The final assertion in the MARC usage Executive Summary: "Rather than enhancing MARC and MARC-based systems, let's give priority to interoperability...."
Does the library world have the collective will to step away from MARC as recommended in these reports? What do you think?
We'll have a followup post examining some of the implications of specific parts of the study.
As an update on this post, we have made available recordings of the ALA session on the sustainability and economics of the collaborative national bibliographic framework. The recordings are linked from this page:http://www.oclc.org/us/en/multimedia/2010/alamw_techservices.htm
A short intro by Karen Calhoun highlights the Library of Congress Working Group on the Future of Bibliographic Control report as an impetus for a new look at the role of cooperatives and national libraries in the descriptive environment.

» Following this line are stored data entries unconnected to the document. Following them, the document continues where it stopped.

Compound & Space group & Case & Theory & Volume [Å³/atom] & observed \\
\hline
monoclinic V$_3$MoO$_8$ & Cm & P = 12 GPa & SevenNet-0 (machine-learned potential) & 11.6 & - \\
InAlS3 & P63/mmc & -1% uniaxial strain along [11-20] & SevenNet-l3i5 (machine-learned potential) & 21.2 & - \\
monoclinic Ge$_2$Bi$_2$Te$_5$ & Cm & ε$_{biax}$ = -1% in the (100) plane & PET-OMat-S (machine-learned potential) & 33.7 & - \\
orthorhombic tridymite (silica) & C222$_1$ & - & PET-OMAD-S (machine-learned potential) & 15.4 & volume 15.08 Å³/atom (diffraction) \\
RuNi3Si8 & P4/mmm & - & DFT-PBEsol & 13.4 & - \\
cubic CaTiO3 & Pm-3m & - & TPSS & 11.6 & CaTiO3 (Pnma): volume 11.18 Å³/atom (298 K, diffraction) \\
orthorhombic Co$_6$Ti$_2$Ta & C222 & - & MACE-MPA-0 (machine-learned potential) & 12.6 & - \\
HfV3Se8 & P1 & - & DFT-PBEsol & 20.0 & - \\
trigonal GaInSb$_2$ & P3m1 & - & r2SCAN+rVV10 & 31.5 & - \\
monoclinic GaIn$_3$N$_4$ & Pm & ε$_{biax}$ = -0.75% in the (001) plane & CHGNet 0.3.0+D3(BJ) (machine-learned potential) & 14.4 & - \\
LaZn & Pm-3m & - & MACE-MPA-0 (machine-learned potential) & 26.7 & volume 26.37 Å³/atom (diffraction) \\
monoclinic TiZr$_2$HfSi$_4$ & Pm & ε$_{biax}$ = +2.4% in the (100) plane & DFT-PBEsol & 17.1 & - \\
α-berlinite (aluminum phosphate) & - & P = 5 GPa & MACE-MPA-0+D3(BJ) (machine-learned potential) & 11.5 & AlPO4 (P3221) at ambient pressure: volume 12.88 Å³/atom (298 K, diffraction) \\
CuRh2Se4 & Fd-3m & - & DFT-PBEsol & 19.1 & - \\
wurtzite aluminum phosphide & P6$_3$mc & ε$_{biax}$ = +1% in the (0001) plane & revPBE+D3(BJ) & 20.2 & - \\
orthorhombic PbAs$_2$S$_4$ & Pnma & ε$_{biax}$ = +0.75% in the (010) plane & PET-OMat-S (machine-learned potential) & 24.1 & unstrained PbAs2S4 (Pnma): volume 23.16 Å³/atom (diffraction) \\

Alisdair Ball's presentation provides useful information on the scale and profit/non-profit service mix of the British library. The description of the overall national framework provides a useful contrast to the US model, while retaining crucial environmental similarities. Ball also points out the SCONUL Shared Services Survey [Summary here: http://sconulss.blogspot.com/2009/06/shared-services-survey-headlines.html], which may be unfamiliar to some, which surveys the appetite among UK libraries for shared services.
Ruth Fischer of R2 Consulting provided an overview of the report they prepared on behalf of LC on the MARC record marketplace [Original report, our commentary]. While stressing the limited scope of R2's assignment from LC, she highlights the report's most important points: the high cataloging capacity that remains underused due to insufficient incentives, the distorting market effect of LC's record supply subsidy, and the disjunction between community and commercial values in the information market.
Brian Schottlaender of UC San Diego begins with a useful set of references to seminal reports and studies in the area. He asserts that environmental conditions have moved to a point where changes in cataloging practice are desirable and feasible. His presentation describes the steps that UC libraries have taken to determine the best and most efficient ways to take collaborative cataloging to a new level.
In the question and answer session, an attendee from Lyrasis offers personal anecdotes about the difficulties in shifting cataloging priorities. Jay Schaefer of University of Massachusetts Amherst, reacting to Schottlaender, discusses frankly the difficulties in large organizations with multiple employee classifications, leading to a valuable discussion of training. Diane Hillmann of Information Institute of Syracuse and Metadata Management Associates asks about the interplay between the trend toward making government information more open and possible moves toward cost-recovery for its production. Bob Wolven of Columbia University points out some areas in which catchphrases are emerging, leading to a discussion about unpacking the concept of "uniquely adding value." Kevin Randall cautions that the difference between "metadata work" and "cataloging" is overplayed, and separating the two is a false dichotomy. Robin Wendler of Harvard brings up points relating to the distribution and re-distribution of MARC records and the cost and restrictions engendered.